*Exercise description*: Give the number of lines in this listing that contain the word "moment", and nothing else.
--------------------
Calculated properties

With MACE-MPA-0 (machine-learned potential), we obtain for Ag2ZnSiS2TeSe (space group Cm, monoclinic) a ΔEf of -0.35 eV/atom.

With PET-MAD-S 1.6 (machine-learned potential), we obtain for VTaP2 (space group Imm2, orthorhombic) a ΔEf of -0.94 eV/atom.

Calculations on AgCuHgSiSe4 (space group I-4, tetragonal) with hybrid DFT (HSE06) (remark: doubtful: it includes the strain energy of another functional's geometry) yield a ΔEf of -0.39 eV/atom.

Calculations on Y4MoAl3 (space group I4/mmm) with SCAN (remark: doubtful: it includes the strain energy of another functional's geometry) yield a ΔEf of -0.26 eV/atom.

Calculations on SrMg2Zn2 (space group I4/mmm) with DFT (LDA) (remark: doubtful: it includes the strain energy of another functional's geometry) yield a ΔEf of -0.15 eV/atom.

Calculations on LiBeAs (space group P6_3/mmc, hexagonal) with WC yield a ΔEf of -0.01 eV/atom.

With vdW-DF, we obtain for Mg2SiTe2Se2 (space group Fmm2, orthorhombic) a ΔEf of -0.75 eV/atom.

Calculations on Ga2AlB2P5 (space group Cm) with DFT (PBEsol) yield a ΔEf of -0.28 eV/atom.

With DFT (r2SCAN), we obtain for Fr2KScI6 (space group Fm-3m, cubic) a ΔEf of -1.78 eV/atom.

With optB88-vdW, we obtain for CoNiCu (space group P3m1, trigonal) a ΔEf of 0.06 eV/atom.

With DFT (PBEsol), we obtain for LiIn2AlCl6 (space group Fm-3m, cubic) a ΔEf of -1.32 eV/atom.

Calculations on MgSiO3 (magnesium metasilicate) (space group P2_1/m, monoclinic) with DFT (PBEsol) (remark: doubtful: it includes the strain energy of another functional's geometry) yield a ΔEf of -2.72 eV/atom. Experiment gives MgSiO3 (orthoenstatite, Pbca) a formation enthalpy of -1546 kJ/mol (298 K).

With DFT (LDA), we obtain for HfTi3N4Br4 (space group Pm, monoclinic) (remark: doubtful: it includes the strain energy of another functional's geometry) a ΔEf of -2.02 eV/atom.

Calculations on Pt5Pd (space group P4/mmm, tetragonal) with LAK yield a ΔEf of -0.02 eV/atom.

With PET-OMat-S (machine-learned potential), we obtain for Ge2BiGaTe5 (space group Cm, monoclinic) a ΔEf of -0.11 eV/atom.

With PET-OMAD-S (machine-learned potential), we obtain for CaCdC4N4S4 (space group C2, monoclinic) a ΔEf of -0.14 eV/atom.

With DFT (PBEsol), we obtain for InTa3B8 (space group P6/mmm, hexagonal) a ΔEf of -0.45 eV/atom.

Calculations on Zr3S2Se2Te2 (space group C2/m, monoclinic) with rev-vdW-DF2 yield a ΔEf of -1.31 eV/atom.

With hybrid DFT (HSE06), we obtain for GaSnO3 (space group P-31m, trigonal) (remark: doubtful: it includes the strain energy of another functional's geometry) a ΔEf of -1.61 eV/atom.

Calculations on KCd2InTe3Se (space group Cm, monoclinic) with DFT (PBEsol) yield a ΔEf of -0.49 eV/atom.

With OFR2, we obtain for Nb4TaTi3Si4 (space group C2/m, monoclinic) (remark: doubtful: it includes the strain energy of another functional's geometry) a ΔEf of -0.58 eV/atom.

With N12, we obtain for SrCdZn2Sn (space group Imm2, orthorhombic) a ΔEf of -0.21 eV/atom.

Calculations on IrCu (space group Pm-3m, cubic) with DFT (LDA) yield a ΔEf of 0.31 eV/atom.

With DFT (LDA), we obtain for Hf4InGaO2 (space group P-6m2) a ΔEf of -1.54 eV/atom.

With hybrid DFT (HSE06), we obtain for ZrPd3Au2 (space group Cmmm) a ΔEf of -0.67 eV/atom.

Calculations on CdMgZn2Te4 (space group I-4, tetragonal) with DFT (PBEsol) yield a ΔEf of -0.49 eV/atom.

Calculations on Al4PSb3 (space group R3m) with DFT (r2SCAN) yield a ΔEf of -0.32 eV/atom.

Calculations on Ga2AlSbAs2 (space group Cm) with hybrid DFT (HSE06) (remark: doubtful: it includes the strain energy of another functional's geometry) yield a ΔEf of -0.42 eV/atom.

Calculations on Au3Ag2Sn (space group R32, rhombohedral) with optB86b-vdW yield a ΔEf of -0.07 eV/atom.

With PET-OMat-S (machine-learned potential), we obtain for LiRhSe2 (space group P-3m1, trigonal) a ΔEf of -0.74 eV/atom.

Calculations on TlHGeF6 (space group P1, triclinic) with DFT (LDA) (remark: doubtful: it includes the strain energy of another functional's geometry) yield a ΔEf of -2.29 eV/atom.

With DFT (r2SCAN), we obtain for ScSi2 (scandium disilicide) (space group Cmcm, orthorhombic) a ΔEf of -0.52 eV/atom.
Compound & Symmetry & Case & Method & Remark & Result & expt. \\
\hline
Pd3In & Pm-3m, cubic & Cu_In, x_Cu = 12.5% & r2SCAN meta-GGA & - & lattice constant a 3.981 Å; average of the 12 shortest interatomic distances from the doping site 2.775 Å; volume change per atom -1.398 % & - \\
Cu2HgSnS2Te2 & C2, monoclinic & Mg_Cu, substitution level 1/8 & r2SCAN meta-GGA & - & average DOS within approximately ±0.4 eV of the Fermi level 0.213 states/eV per atom & - \\
Ti2TeSe6 & C2/m, monoclinic & two-dimensional (2D) nanosheet, thickness 1 layer & HSE06+D3(BJ) & - & electron affinity 4.89 eV & - \\
Zr2AuGe2 & P4/mbm, tetragonal & (100) surface, thickness t = 6.8 Å & HSE06 hybrid DFT & - & work function Φ 3.42 eV & - \\
Sn2Ge3Se4Te & Cm & neutral Se-on-Sn antisite (next to 4 Se and 2 Te), 30-atom cell, from the pure elements & HSE06 hybrid DFT & doubtful: it includes the strain energy of another functional's geometry & defect formation enthalpy ΔH_f 1.61 eV & - \\
SmPdZn & P-62m, hexagonal & - & optPBE-vdW & - & net spin moment 1.98 Bohr magnetons per atom & - \\
RbK2LaI6 & R3, rhombohedral & neutral La_K (site 1 of 2), 30 atoms/cell & HSE06 hybrid DFT & - & computed max. energy gap near E_F 3.619 eV; computed HOMO-LUMO energy gap ΔE_HL 0.850 eV & - \\
LaPtAuAl2 & - & thin (100)-oriented layer, around 9 Å in thickness, indices relative to the ordered structure's axes & WC & - & average DOS within approximately ±0.2 eV of the Fermi level 0.621 states/eV per atom & - \\
Sn3Ge5Si4 & Cm, monoclinic & In_Sn (next to 3 Ge and 1 Sn), substitution level 1/9 & DFT-LDA & - & computed HOMO-LUMO energy gap ΔE_HL 0.000 eV & - \\
Mg2Ga2Al3 & C2/m, monoclinic & (100) surface, thickness t = 14.2 Å & vdW-DF-cx & - & work function Φ 3.75 eV & - \\
UN & Fm-3m & - & HISS & - & computed VBM–CBM gap 0.00 eV & band gap 0 eV (a metal, no gap) \\
Sr4Ag & Pm-3m, cubic & neutral N_i, 35 atoms/cell & DFT (PBEsol) & - & average DOS within approximately ±0.4 eV of the Fermi level 0.918 states/eV per atom & - \\
In4GaN5 & Imm2, orthorhombic & neutral In_i, 30 atoms/cell & r²SCAN+D3(BJ)-ATM & - & computed HOMO-LUMO energy gap ΔE_HL 0.000 eV & - \\
YZnNiGe2 & I-4m2, tetragonal & (100) surface, thickness t = 4.0 Å & r²SCAN+rVV10 & doubtful & work function Φ 4.11 eV & - \\
NiAs-type IrSb & - & (11-20) surface, thickness t = 8.0 Å & r2SCAN meta-GGA & - & average nearest-neighbour interatomic distance 2.610 Å; vertical distance between the film's topmost and bottommost nuclei 6.437 Å; shortest interatomic distance d_min 2.549 Å & - \\
C7NH3S & P1, triclinic & - & HSE06+D3(BJ) & doubtful: this method may have relaxed the cell to another structure than the given one & computed VBM–CBM gap 2.08 eV & - \\
PdSi2 & Pnnm & - & LAK & - & computed VBM–CBM gap 0.00 eV & - \\
YCuF6 & R-3, rhombohedral & - & HSE06 hybrid DFT & - & computed max. energy gap near E_F 5.346 eV; computed HOMO-LUMO energy gap ΔE_HL 4.113 eV; max. atomic spin moment m_s 1.341 Bohr magnetons & - \\
thiogallate-type CdAl2S4 & - & Zn_Al (site 2 of 2), substitution level 1/10 & DFT (PBEsol) & - & substitution energy E_sub 2.60 eV & - \\
Hf4CuZn3 & P4/mmm, tetragonal & (110) surface, thickness t = 4.6 Å & r²SCAN+D3(BJ) & doubtful & average DOS within approximately ±0.2 eV of the Fermi level 0.846 states/eV per atom & - \\
Ba2IrAuGe & P4/nmm, tetragonal & (110) surface, thickness t = 4.3 Å & HSE12s & - & work function Φ 2.92 eV & - \\
Ir3RhIn4 & I4/mmm & neutral Ir vacancy (14-fold site), 32-atom cell, from the pure elements & r²SCAN+SOC & doubtful: it includes the strain energy of another functional's geometry & defect formation enthalpy ΔH_f -0.32 eV & - \\
ScAuSn & P6_3mc, hexagonal & - & DFT (PBEsol) & - & average DOS within approximately ±0.2 eV of the Fermi level 0.243 states/eV per atom & - \\
MgCoNi2C & P4/mmm, tetragonal & neutral Va_Ni, 30 atoms/cell & DFT (PBEsol) & - & average DOS within approximately ±0.4 eV of the Fermi level 0.601 states/eV per atom & - \\
MgSc2Se4 & P-42m, tetragonal & - & DFT-LDA & - & computed VBM–CBM gap 2.09 eV & MgSc2Se4 (Fd-3m): band gap 2.3 eV (powder, optical absorption) \\
La3FeO6 & Cmc2_1, orthorhombic & N_O (site 3 of 4), x_N = 8.33% & PBE0 & doubtful & computed max. energy gap near E_F 2.735 eV & - \\
CaInF6 & Fm-3m, cubic & (001) surface, thickness t = 17.2 Å & PET-MAD-S 1.6 (machine-learned potential) & - & E_surf 0.35 J m⁻² & - \\
LaAg2Zn & R-3m, rhombohedral & (11-20) surface, thickness t = 6.9 Å & DFT (PBEsol) & - & work function Φ 3.60 eV & - \\
Ir2AuTe4 & Fd-3m, cubic & I_Te, substitution level 1/32 & BLYP & - & average DOS within approximately ±0.4 eV of the Fermi level 0.375 states/eV per atom & - \\
GeSiC & P1, triclinic & Pb_Ge (site 3 of 4), substitution level 1/8 & PET-OMat-S (machine-learned potential) & - & substitution energy E_sub 1.45 eV & - \\
La2Rh3PtP4 & C222, orthorhombic & neutral Pt_Rh (4-fold site), 30-atom supercell, referenced to the pure elements & PET-OMat-S (machine-learned potential) & - & defect formation enthalpy ΔH_f 0.08 eV & - \\
Sr2AuCu3Sn4 & C222, orthorhombic & Ca_Sr, substitution level 1/6 & r2SCAN meta-GGA & - & average DOS within approximately ±0.4 eV of the Fermi level 0.381 states/eV per atom & - \\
--------------------
*Answer to the exercise*: 2